Ferguson pointed out that “in the state of Alabama, Dr. Martin Luther King, Jr. day – despite being a national holiday – is also celebrated as General Robert E. Lee day.”
He also argued that in the US, teachers, museums, and the media should tell history holistically. They should describe the complexity of the issue and avoid singling out one narrative over others.
Ferguson sees the history of the American Civil War as a good example. One cannot simply explain it as the struggle over slavery or over state rights:
“The civil war broke out because of slavery, state rights, the changing role of labor in the 19th century, the industrial revolution; no single factor explains it fully.”
His words resonate with that of the great author Chimamanda Ngozi Adichie, who said that telling only a single story is very dangerous when trying to understand a person or a society.
For Ferguson, the removal of Confederate statutes from public spaces is neither enough nor necessary.
The bottom line is that to memorialize racial terror in the United States, and to prevent it from happening again in the American context, history needs to be told through its many stories and not just one. This includes how racial terror led to the violent lynchings of hundreds because of the color of their skin, among other horrors, and how the majority white population has become increasingly isolated, which also increases the likelihood that they will support radical political positions. Hence, removing Confederate statutes, by itself, is not the solution, according to Ferguson.

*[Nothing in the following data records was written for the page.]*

# Predictions of a model fitted to DFT for materials that may not exist (not first-principles results)

With ML-r²SCAN, we obtain for C and Ti on each other's sites in tetragonal Ta7Ti3Nb2C7 (space group P-42m) (charge: 0) an energy to exchange two nearby atoms of 10.47 eV.
With ML-r²SCAN, we obtain for Li and In on each other's sites in orthorhombic LiInGeO4 (space group Pnma) (charge: 0) an energy to exchange two nearby atoms of 1.23 eV.
Calculations on Cu and Sn on each other's sites in GaCu5Sn (space group P63/mmc) (charge: 0) with ML-r²SCAN yield an energy to exchange two nearby atoms of 1.13 eV.
Calculations on Al and Zn on each other's sites in orthorhombic Zn2AlO2N (space group Cmc2_1) (charge: 0) with ML-r²SCAN yield an energy to exchange two nearby atoms of 0.77 eV.
Calculations on C and Co on each other's sites in tetragonal LaMnCoC2 (space group I-4m2) (charge: 0) with ML-r²SCAN yield an energy to exchange two nearby atoms of 3.32 eV.
With ML-r2SCAN+rVV10, we obtain for C and O on each other's sites in orthorhombic CoC2O3 (space group Cmcm) (charge: 0) an energy to exchange two nearby atoms of 5.15 eV.
Calculations on N and Ga on each other's sites in tetragonal Ga2NP (space group I-42d) (charge: 0) with ML-r2SCAN+rVV10 yield an energy to exchange two nearby atoms of 9.57 eV.
With ML-r²SCAN, we obtain for Sn and S on each other's sites in monoclinic Cu5Sn2S7 (space group C2) (charge: 0) an energy to exchange two nearby atoms of 2.47 eV.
## Nb₃S₄(101̄0) (P6₃/m)/GeO₂(100) (P4₂/mnm) stack
ML-r2SCAN+rVV10 results
remark: this method failed a lab check
work of interfacial separation: 1.42 J/m^2

## trigonal Ni₂Pd₇Te in P3̄, (0001) face
ML-r2SCAN meta-GGA results
WF: 4.73 eV

## tetragonal YZrSb in P4/nmm, (100) face
ML-r2SCAN meta-GGA results
specific surface energy: 1.39 J/m^2

## tetragonal cadmium chloride in P4₂/mnm, (100) face
ML-r2SCAN+rVV10 results
E_vac − E_VBM: 8.07 eV

## amorphous aluminum indium tungsten zinc oxide (Al₀.₄₆In₀.₃₅W₀.₁₂Zn₀.₀₇O₁.₆₄₅)
ML-r2SCAN meta-GGA results
remark: a learned potential made the glass
static relative permittivity: 12.4

## I4/mmm In(001) on P63/mmc MoSe2(0001)
ML-r2SCAN+rVV10 results
remark: this method failed a lab check
work of interfacial separation: 0.41 J/m^2

## Hf4Fe4Ge7 in I4/mmm, (102) surface
ML-r2SCAN meta-GGA results
specific surface energy: 1.68 J/m^2

## orthorhombic PbTcO₄Cl in Pmn2₁
ML-r2SCAN meta-GGA results
remark: without LO-TO splitting
ω_max(Γ): 974 cm-1

## monoclinic ordered BaIn₁.₅Ga₀.₅ in Cm
ML-r2SCAN meta-GGA results
estimated band-gap energy: 0.00 eV

## a-SiMgYAlON (16 at.% Si, 11.1 at.% Mg, 10.3 at.% Y, 3.7 at.% Al, 48.3 at.% O and 10.6 at.% N)
ML-r2SCAN+rVV10 results
remark: a learned potential made the glass
Young's modulus of elasticity: 117 GPa

## Al2Ge3O9 in P-1
ML-r2SCAN meta-GGA results
modulus of elasticity in shear: 135 GPa

## SiGe(110) with a LaNi₃ overlayer
ML-r2SCAN with HSE06 band edges results
remark: this method failed a lab check
Schottky barrier to the conduction band: 0.66 eV

## film of AuSn(101̄0) (P6₃/mmc) on ScN(100) (Fm3̄m)
ML-r2SCAN+rVV10 with HSE06 band edges results
remark: this method failed a lab check
Schottky barrier to the conduction band: -0.04 eV

## Na2Pd6P in Fm-3m
ML-r2SCAN meta-GGA results
estimated band-gap energy: 0.00 eV

## orthorhombic TbNiGa in Pnma, (100) face
ML-r2SCAN meta-GGA results
WF: 2.70 eV

## CaMg₂N₂(0001) (P3̄m1)/Cd₂GeAs₄(100) (Pnma) stack
ML-r2SCAN+rVV10 results
remark: this method failed a lab check
work of interfacial separation: 0.73 J/m^2

## Pt9Ag17Al in P-1
ML-DFT (PBEsol) results
E_f: -0.08 eV atom⁻¹

## orthorhombic La₃ZnSi₃ in Cmcm, (001) face
ML-r2SCAN meta-GGA results
specific surface energy: 0.89 J/m^2

## Al₂TiO₅(010) (Cmcm)/ZnSe(110) (F4̄3m) stack
ML-r2SCAN+rVV10 results
remark: this method failed a lab check
work of interfacial separation: 0.37 J/m^2

## orthorhombic VZr₃ in Immm
ML-PBEsol + SOC results
ρ(300 K): 80 μΩ-cm

## Sr3Al2O6 in I-4
ML-HSE06 hybrid DFT results
estimated band-gap energy: 4.91 eV

## cubic Er₂CdTe₄ in Fd3̄m
ML-r2SCAN+rVV10 results
electron band mass: 0.179 m₀

## a-HfYSiON (23.2 at.% Hf, 14.2 at.% Y, 3.3 at.% Si, 29.7 at.% O and 29.7 at.% N)
ML-r2SCAN+rVV10 results
remark: a learned potential made the glass
Young's modulus of elasticity: 137 GPa

## monoclinic Be₁₆Zn₁₅InPTe₃₁ in Cm, (100) face
ML-r2SCAN meta-GGA results
specific surface energy: 0.40 J/m^2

Estimates, from a fitted model

Columns: ML-estimated formation enthalpy [eV/atom]; ML-estimated highest zone-centre phonon frequency [cm⁻¹]
Sr(PCl6)2 = -1.20, 560
ReTi2O6 = -2.65, 780
nickel(II) hydride (NiH2) = 0.01, 1176
EuSi3 = -0.44, 405
Ga4V = -0.17, 321
orthorhombic calcium monophosphide (CaP) [Cmcm] = -1.22, 418
cubic EuO2 [Fm-3m] = -2.88, 482
Nd2Se4O11 = -1.88, 883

Estimates, from a fitted model

Columns: ML-estimated forbidden gap [eV]; ML-estimated highest phonon frequency [cm⁻¹]
LaO8RbTe3 3.59 765
EuGeLi2Se4 2.21 341
Bi0.96Dy0.04VO4 2.60 913
NaLi0.25Ag0.75Te 1.55 257
Cu2MgMoO6 2.42 918
V0.8Fe0.2O2 1.17 920
CaTi2H2O4.2S1.8 2.46 2037
hexagonal Mo0.7W0.3Se2 (P63/mmc) 1.53 351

One obstacle that Ferguson identifies in telling the story of racial terror in the US, in contrast to Germany, is the government’s level of support for cultural memory projects, like museums and memorials.

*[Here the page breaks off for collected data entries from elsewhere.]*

Output of a DFT surrogate for known or invented materials (not calculations)

Within ML-r2SCAN meta-GGA, LiLuMo3O8 in P63mc is found to have a hole mass of 7.7 m_e.
Within ML-r2SCAN meta-GGA, K₂H₃AsO₈Te in Pc is found to have a hole mass of 15.3 m_e.
PbLiRbF₆ in P312 was studied in ML-r²SCAN+rVV10, where its hole mass equals 20.5 m_e.
Within ML-r²SCAN+rVV10, Cs₂GeSe₂S in C2/m is found to have a hole mass of 2.71 m_e.
Within ML-r2SCAN meta-GGA, Ba₃Se₂O₅ in P4̄m2 is found to have a hole mass of 2.11 m_e.
Within ML-r²SCAN+rVV10, In₁₆Tl₇ScCs₁₆ in P1 is found to have a hole mass of 2.72 m_e.
Within ML-r2SCAN meta-GGA, FrLi3In14Te20S2 in P21/m is found to have a hole mass of 1.55 m_e.
W₂P₃O₁₂ in Cmce was studied in ML-r²SCAN+U, where its hole mass equals 9.4 m_e.
N22H12O4 in C2/c was studied in ML-r²SCAN+rVV10, where its hole mass equals 12.3 m_e.
Cu₃Y₇Te₁₂ in P1 was studied in ML-r²SCAN+rVV10, where its hole mass equals 0.52 m_e.
Within ML-r2SCAN meta-GGA, Zn₃LaAs₃ in Pnma is found to have a hole mass of 0.44 m_e.
Pt₅Ni₁₅Zn₆Mg₉O₄₀ in P321 was studied in ML-r²SCAN+U, where its hole mass equals 3.5 m_e.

At the ML-HSE06 level, Ba5Nb2O10 (Cmc2_1) shows an estimated energy band gap of 4.12 eV.

According to ML-HSE06, NaZr2TiAl2ZnN7 (I-42m) has an estimated energy band gap of 2.44 eV.

At the ML-HSE06 level, Pa8SeI16O7 (P-1) shows an estimated energy band gap of 1.48 eV.

According to ML-HSE06, KLi2Al3AsP3 (Imm2) has an estimated energy band gap of 1.94 eV.

At the ML-HSE06 level, Si2GeSe3S3 (P6_3/m) shows an estimated energy band gap of 2.48 eV.

According to ML-HSE06, MnGe16MoSi6O48 (P1) has an estimated energy band gap of 2.50 eV.

According to ML-HSE06, Sn2P3O10 (P2_1/m) has an estimated energy band gap of 0.20 eV.

According to ML-HSE06, Sr3Ca3MgBiRh (Immm) has an estimated energy band gap of 0.00 eV.

According to ML-HSE06, HgBi6SeS10 (Pmm2) has an estimated energy band gap of 1.33 eV.

According to ML-GW (G0W0@r²SCAN), Sr3SO6 (P-6m2) has an estimated energy band gap of 5.54 eV.

According to ML-HSE06, Ba3Y2NdTe9 (P-3m1) (remark: 4f levels left out) has an estimated energy band gap of 0.00 eV.

At the ML-HSE06 level, Ag2HgZn2 (P4/mbm) shows an estimated energy band gap of 0.00 eV.

According to ML-HSE06, RbTlMgPbO4 (P2_1) has an estimated energy band gap of 3.27 eV.

According to ML-G0W0 with spin-orbit coupling, AcNb3O9 (Cmcm) has an estimated energy band gap of 3.67 eV.

At the ML-HSE06 level, Li2Si4O9 (Pca2_1) shows an estimated energy band gap of 7.06 eV.

According to ML-HSE06, C2H10Li2F2O8S2 (C2/c) has an estimated energy band gap of 8.30 eV.

At the ML-evGW0 level, Al6In4Sb5P5 (I-42d) shows an estimated energy band gap of 1.80 eV.

At the ML-HSE06 level, Na3WF8 (C2/c) shows an estimated energy band gap of 2.58 eV.

According to ML-HSE06, WCrAsO (P4/nmm) has an estimated energy band gap of 0.00 eV.

According to ML-HSE06, Sc4Cu3H16Pt (Imm2) has an estimated energy band gap of 0.00 eV.

At the ML-G0W0 with spin-orbit coupling level, KNaLaSe2O10 (P-1) shows an estimated energy band gap of 4.32 eV.

At the ML-HSE06 level, Cs3KF4 (P3m1) shows an estimated energy band gap of 7.15 eV.

At the ML-HSE06 level, LaAuSbS (Immm) shows an estimated energy band gap of 0.00 eV.

According to ML-DD-RSH-CAM with spin-orbit coupling, Li3Cd4CuSi4S12 (P1) has an estimated energy band gap of 3.67 eV.

According to ML-HSE06, Dy2Cu2Se3O (P2_1) (remark: 4f levels left out) has an estimated energy band gap of 2.30 eV.

According to ML-HSE06, Ti2In3S8 (P-1) has an estimated energy band gap of 0.90 eV.

At the ML-HSE06 level, As7Te7Cl6F (R3) shows an estimated energy band gap of 1.80 eV.

At the ML-DD-r²SCANH with spin-orbit coupling level, K2HgCl4 (Fd-3m) shows an estimated energy band gap of 5.64 eV.

At the ML-HSE06 level, NiCr3(PO4)6 (P1) shows an estimated energy band gap of 0.87 eV.

According to ML-HSE06, MoSeNH (P3m1) has an estimated energy band gap of 1.63 eV.

According to ML-HSE06, Li8Ge2TeSe7 (Pm) has an estimated energy band gap of 2.43 eV.

According to ML-PBE0, Ba6SrIr(BO3)6 (R-3) has an estimated energy band gap of 2.73 eV.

“In Germany, most museums are state funded; there is a ministry of culture funding and curating museums and public memorials about the Holocaust,” said Ferguson. “In America, one considers culture as entertainment. Until there is public support for museums and memorials, telling all the narratives of America’s history, then we cannot come to an understanding of our past.”
And of course, this includes coming to terms with its past of racial terror.
About the interviewee: Terron Ferguson is a human rights attorney who is a German Chancellor Fellow with the Alexander von Humboldt Foundation.
He is researching the Holocaust, World War II, denazification, and contemporary German history. In the fall, he will release an animated film, pamphlet series, and exhibition that examines what the United States can learn from Germany about collective responsibility, truth, and reconciliation for past injustices.
This work is merely the beginning. Ferguson hopes to pursue a PhD investigating the rise of international extremism, namely in Europe, the United States, and the United Kingdom. He will apply the learnings from German history in order to create and operationalize a set of modern discourse ethics and practices for civil society to communicate more honestly, healthily, and productively.